● **Task directions**
From the data that follows, print exactly the lines starting at the one containing "Computed values" and ending at the one containing "mean Bader atomic volume of potassium: 20.3"; include both of them and nothing more.

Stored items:
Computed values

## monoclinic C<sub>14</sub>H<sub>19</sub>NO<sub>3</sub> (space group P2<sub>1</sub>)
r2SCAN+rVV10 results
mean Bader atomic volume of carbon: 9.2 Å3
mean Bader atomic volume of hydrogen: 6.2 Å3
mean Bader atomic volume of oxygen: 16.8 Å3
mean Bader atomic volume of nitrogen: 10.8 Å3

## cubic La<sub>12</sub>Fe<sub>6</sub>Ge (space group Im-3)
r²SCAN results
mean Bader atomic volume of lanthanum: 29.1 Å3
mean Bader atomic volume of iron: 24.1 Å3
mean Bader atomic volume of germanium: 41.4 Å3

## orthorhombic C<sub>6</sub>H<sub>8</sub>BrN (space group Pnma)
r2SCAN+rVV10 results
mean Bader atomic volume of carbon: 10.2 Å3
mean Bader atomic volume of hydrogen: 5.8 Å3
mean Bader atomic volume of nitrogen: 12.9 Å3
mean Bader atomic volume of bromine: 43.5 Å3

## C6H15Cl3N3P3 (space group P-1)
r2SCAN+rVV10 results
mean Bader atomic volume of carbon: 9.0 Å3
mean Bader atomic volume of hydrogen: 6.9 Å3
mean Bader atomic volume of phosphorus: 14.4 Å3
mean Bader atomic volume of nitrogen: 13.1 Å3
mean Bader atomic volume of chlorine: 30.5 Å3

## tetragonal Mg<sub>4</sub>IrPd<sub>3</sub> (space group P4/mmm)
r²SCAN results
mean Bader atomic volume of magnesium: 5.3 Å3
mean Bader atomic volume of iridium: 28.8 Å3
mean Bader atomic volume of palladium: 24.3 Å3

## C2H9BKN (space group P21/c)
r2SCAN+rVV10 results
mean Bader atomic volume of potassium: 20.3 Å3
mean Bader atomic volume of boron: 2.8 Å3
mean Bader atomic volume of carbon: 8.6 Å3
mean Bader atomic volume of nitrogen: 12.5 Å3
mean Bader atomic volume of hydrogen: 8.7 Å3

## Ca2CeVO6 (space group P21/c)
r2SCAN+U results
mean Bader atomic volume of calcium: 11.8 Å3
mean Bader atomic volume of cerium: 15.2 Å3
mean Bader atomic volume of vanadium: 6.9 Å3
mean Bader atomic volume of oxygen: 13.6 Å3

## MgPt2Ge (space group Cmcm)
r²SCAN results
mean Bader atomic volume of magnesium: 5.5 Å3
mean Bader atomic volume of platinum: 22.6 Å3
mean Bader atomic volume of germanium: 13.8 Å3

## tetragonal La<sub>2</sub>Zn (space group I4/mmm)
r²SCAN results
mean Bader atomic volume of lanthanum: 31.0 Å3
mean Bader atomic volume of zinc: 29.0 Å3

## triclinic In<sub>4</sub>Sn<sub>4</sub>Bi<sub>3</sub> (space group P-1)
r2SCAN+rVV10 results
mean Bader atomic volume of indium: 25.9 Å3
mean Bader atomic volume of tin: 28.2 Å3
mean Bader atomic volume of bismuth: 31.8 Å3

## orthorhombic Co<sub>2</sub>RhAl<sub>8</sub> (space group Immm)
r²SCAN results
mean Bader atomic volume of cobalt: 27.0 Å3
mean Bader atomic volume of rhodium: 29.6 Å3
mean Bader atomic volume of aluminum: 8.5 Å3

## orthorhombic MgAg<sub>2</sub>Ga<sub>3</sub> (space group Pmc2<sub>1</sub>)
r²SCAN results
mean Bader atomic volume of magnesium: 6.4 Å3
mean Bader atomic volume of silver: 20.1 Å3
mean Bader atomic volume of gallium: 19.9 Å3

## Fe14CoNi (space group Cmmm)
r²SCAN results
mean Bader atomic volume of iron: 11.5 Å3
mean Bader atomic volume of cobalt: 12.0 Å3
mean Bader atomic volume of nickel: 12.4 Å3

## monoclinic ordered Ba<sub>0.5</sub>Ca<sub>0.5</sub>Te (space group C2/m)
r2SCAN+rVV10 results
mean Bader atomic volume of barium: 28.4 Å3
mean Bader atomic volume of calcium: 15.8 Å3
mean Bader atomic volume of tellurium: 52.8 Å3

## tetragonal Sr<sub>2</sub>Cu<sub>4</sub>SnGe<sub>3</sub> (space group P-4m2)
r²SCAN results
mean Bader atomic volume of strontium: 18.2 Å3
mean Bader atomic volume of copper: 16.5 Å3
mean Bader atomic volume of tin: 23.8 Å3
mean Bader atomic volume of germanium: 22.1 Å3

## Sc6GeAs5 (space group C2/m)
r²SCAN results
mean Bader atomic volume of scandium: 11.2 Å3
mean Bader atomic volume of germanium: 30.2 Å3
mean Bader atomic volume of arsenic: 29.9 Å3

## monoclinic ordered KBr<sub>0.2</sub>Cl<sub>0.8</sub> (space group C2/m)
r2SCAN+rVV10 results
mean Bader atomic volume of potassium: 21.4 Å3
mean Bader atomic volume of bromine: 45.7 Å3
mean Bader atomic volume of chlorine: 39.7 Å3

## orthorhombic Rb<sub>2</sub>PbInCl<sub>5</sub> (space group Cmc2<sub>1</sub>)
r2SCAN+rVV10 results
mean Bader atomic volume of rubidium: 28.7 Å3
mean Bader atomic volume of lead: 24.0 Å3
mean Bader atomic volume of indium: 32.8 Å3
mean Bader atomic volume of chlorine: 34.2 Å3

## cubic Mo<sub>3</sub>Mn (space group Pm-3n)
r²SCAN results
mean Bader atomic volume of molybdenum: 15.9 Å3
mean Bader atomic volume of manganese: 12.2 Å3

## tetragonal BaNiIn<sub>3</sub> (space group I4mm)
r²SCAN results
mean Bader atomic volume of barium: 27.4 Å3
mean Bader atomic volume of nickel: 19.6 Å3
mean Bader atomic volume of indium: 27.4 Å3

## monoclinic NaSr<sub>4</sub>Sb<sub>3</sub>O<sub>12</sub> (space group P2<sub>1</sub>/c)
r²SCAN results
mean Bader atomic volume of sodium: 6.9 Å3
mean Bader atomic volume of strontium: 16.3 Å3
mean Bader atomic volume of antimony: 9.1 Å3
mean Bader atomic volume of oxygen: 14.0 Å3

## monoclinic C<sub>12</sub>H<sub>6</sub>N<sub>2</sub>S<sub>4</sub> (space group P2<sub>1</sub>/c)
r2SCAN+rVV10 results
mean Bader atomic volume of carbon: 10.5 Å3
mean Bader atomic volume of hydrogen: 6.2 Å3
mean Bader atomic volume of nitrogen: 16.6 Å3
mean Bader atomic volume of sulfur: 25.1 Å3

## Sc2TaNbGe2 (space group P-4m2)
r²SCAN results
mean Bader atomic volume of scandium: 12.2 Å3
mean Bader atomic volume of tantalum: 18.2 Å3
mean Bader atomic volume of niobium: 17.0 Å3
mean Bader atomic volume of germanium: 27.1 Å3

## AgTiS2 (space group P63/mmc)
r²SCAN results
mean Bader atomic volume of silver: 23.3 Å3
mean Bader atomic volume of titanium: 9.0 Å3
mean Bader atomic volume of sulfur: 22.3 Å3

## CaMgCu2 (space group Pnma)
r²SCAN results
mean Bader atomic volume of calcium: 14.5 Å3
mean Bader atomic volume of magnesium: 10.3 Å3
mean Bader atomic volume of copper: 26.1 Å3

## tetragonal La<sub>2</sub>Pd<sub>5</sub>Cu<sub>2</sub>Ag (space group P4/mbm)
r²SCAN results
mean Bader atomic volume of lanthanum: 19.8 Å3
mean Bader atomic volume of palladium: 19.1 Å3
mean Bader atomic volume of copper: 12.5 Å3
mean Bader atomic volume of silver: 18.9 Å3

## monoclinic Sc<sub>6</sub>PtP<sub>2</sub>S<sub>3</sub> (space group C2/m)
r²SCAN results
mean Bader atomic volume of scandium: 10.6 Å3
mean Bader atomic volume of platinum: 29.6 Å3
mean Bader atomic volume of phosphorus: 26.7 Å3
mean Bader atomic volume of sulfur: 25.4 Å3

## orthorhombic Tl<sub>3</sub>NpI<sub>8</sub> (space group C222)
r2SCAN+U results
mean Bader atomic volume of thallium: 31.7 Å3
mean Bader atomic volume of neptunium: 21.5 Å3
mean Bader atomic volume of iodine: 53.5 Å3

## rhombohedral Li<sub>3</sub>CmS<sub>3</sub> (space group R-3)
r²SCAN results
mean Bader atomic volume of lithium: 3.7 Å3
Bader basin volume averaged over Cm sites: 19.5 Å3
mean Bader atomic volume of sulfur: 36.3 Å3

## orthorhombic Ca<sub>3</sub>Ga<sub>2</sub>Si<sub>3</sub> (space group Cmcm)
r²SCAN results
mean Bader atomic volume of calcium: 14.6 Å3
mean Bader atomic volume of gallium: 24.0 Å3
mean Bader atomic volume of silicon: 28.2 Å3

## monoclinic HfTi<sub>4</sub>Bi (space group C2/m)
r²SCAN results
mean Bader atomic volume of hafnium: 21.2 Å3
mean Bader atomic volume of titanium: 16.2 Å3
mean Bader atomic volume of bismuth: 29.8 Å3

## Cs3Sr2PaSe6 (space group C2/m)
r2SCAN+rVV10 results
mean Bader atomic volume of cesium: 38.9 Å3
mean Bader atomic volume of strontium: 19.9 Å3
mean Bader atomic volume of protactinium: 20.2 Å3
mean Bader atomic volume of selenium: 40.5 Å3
==
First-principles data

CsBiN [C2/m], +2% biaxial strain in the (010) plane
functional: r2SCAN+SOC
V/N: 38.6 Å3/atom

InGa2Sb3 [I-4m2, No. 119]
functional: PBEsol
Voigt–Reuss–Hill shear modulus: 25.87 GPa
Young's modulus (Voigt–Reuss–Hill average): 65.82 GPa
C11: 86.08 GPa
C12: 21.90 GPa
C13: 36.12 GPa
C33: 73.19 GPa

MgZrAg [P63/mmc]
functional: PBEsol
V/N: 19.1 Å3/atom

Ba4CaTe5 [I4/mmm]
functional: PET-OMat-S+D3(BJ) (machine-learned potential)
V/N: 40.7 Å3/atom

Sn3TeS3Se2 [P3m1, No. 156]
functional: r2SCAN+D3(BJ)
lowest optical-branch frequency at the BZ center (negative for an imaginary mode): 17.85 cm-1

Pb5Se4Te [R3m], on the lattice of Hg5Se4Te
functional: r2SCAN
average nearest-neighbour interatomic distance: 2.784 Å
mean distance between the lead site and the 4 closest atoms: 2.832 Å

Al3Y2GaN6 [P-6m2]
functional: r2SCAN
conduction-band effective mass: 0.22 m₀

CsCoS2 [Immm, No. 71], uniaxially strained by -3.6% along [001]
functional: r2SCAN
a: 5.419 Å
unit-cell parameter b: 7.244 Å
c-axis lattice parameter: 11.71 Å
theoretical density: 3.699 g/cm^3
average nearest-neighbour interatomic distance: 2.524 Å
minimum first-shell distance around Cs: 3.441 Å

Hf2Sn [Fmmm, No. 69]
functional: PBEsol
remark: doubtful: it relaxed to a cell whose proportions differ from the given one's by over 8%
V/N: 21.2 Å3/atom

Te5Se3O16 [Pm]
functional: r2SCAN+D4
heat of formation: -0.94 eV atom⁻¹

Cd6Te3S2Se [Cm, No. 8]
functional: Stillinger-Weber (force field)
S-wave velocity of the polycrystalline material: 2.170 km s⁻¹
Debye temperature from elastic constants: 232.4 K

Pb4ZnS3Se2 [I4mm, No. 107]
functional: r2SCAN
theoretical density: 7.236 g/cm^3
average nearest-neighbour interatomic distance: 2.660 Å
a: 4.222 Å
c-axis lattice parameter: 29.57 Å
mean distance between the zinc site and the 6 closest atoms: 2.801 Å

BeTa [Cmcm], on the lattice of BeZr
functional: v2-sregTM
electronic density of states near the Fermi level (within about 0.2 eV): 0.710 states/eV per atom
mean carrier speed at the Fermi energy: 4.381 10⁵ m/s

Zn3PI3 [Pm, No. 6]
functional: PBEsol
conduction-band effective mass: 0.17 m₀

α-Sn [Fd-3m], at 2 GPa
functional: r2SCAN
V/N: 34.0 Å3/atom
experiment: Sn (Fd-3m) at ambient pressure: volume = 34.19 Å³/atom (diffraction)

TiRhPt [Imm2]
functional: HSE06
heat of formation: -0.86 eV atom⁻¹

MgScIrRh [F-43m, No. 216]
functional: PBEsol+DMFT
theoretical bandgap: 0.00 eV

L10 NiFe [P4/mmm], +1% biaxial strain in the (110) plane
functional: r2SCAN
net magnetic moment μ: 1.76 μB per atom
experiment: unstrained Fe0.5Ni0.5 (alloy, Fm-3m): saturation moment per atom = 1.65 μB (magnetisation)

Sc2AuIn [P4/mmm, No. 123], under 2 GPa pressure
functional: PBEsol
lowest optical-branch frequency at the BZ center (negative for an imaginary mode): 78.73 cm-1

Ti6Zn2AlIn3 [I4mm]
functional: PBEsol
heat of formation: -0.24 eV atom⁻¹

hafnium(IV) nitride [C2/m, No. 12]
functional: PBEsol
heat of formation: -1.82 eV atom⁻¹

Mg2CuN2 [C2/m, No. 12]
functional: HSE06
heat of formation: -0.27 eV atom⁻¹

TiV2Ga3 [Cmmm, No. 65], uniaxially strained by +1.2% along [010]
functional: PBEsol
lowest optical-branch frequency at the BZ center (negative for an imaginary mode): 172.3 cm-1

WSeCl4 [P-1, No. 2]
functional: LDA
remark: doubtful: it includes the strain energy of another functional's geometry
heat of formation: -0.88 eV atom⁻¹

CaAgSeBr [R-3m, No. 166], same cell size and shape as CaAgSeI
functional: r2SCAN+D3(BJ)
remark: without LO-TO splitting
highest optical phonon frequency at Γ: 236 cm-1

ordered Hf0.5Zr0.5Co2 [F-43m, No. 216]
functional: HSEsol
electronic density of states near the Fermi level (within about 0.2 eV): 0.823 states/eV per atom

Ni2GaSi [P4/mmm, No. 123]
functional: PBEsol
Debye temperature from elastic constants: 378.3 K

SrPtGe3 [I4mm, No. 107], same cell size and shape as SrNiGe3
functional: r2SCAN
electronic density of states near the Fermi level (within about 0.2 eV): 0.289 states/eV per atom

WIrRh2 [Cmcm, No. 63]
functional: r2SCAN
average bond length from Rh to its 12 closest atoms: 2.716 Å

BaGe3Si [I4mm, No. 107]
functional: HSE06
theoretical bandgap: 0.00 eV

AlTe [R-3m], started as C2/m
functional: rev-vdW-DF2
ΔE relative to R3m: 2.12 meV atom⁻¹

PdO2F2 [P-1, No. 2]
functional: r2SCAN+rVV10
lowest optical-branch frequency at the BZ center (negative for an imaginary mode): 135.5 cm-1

● **Your solution**
Computed values

## monoclinic C<sub>14</sub>H<sub>19</sub>NO<sub>3</sub> (space group P2<sub>1</sub>)
r2SCAN+rVV10 results
mean Bader atomic volume of carbon: 9.2 Å3
mean Bader atomic volume of hydrogen: 6.2 Å3
mean Bader atomic volume of oxygen: 16.8 Å3
mean Bader atomic volume of nitrogen: 10.8 Å3

## cubic La<sub>12</sub>Fe<sub>6</sub>Ge (space group Im-3)
r²SCAN results
mean Bader atomic volume of lanthanum: 29.1 Å3
mean Bader atomic volume of iron: 24.1 Å3
mean Bader atomic volume of germanium: 41.4 Å3

## orthorhombic C<sub>6</sub>H<sub>8</sub>BrN (space group Pnma)
r2SCAN+rVV10 results
mean Bader atomic volume of carbon: 10.2 Å3
mean Bader atomic volume of hydrogen: 5.8 Å3
mean Bader atomic volume of nitrogen: 12.9 Å3
mean Bader atomic volume of bromine: 43.5 Å3

## C6H15Cl3N3P3 (space group P-1)
r2SCAN+rVV10 results
mean Bader atomic volume of carbon: 9.0 Å3
mean Bader atomic volume of hydrogen: 6.9 Å3
mean Bader atomic volume of phosphorus: 14.4 Å3
mean Bader atomic volume of nitrogen: 13.1 Å3
mean Bader atomic volume of chlorine: 30.5 Å3

## tetragonal Mg<sub>4</sub>IrPd<sub>3</sub> (space group P4/mmm)
r²SCAN results
mean Bader atomic volume of magnesium: 5.3 Å3
mean Bader atomic volume of iridium: 28.8 Å3
mean Bader atomic volume of palladium: 24.3 Å3

## C2H9BKN (space group P21/c)
r2SCAN+rVV10 results
mean Bader atomic volume of potassium: 20.3 Å3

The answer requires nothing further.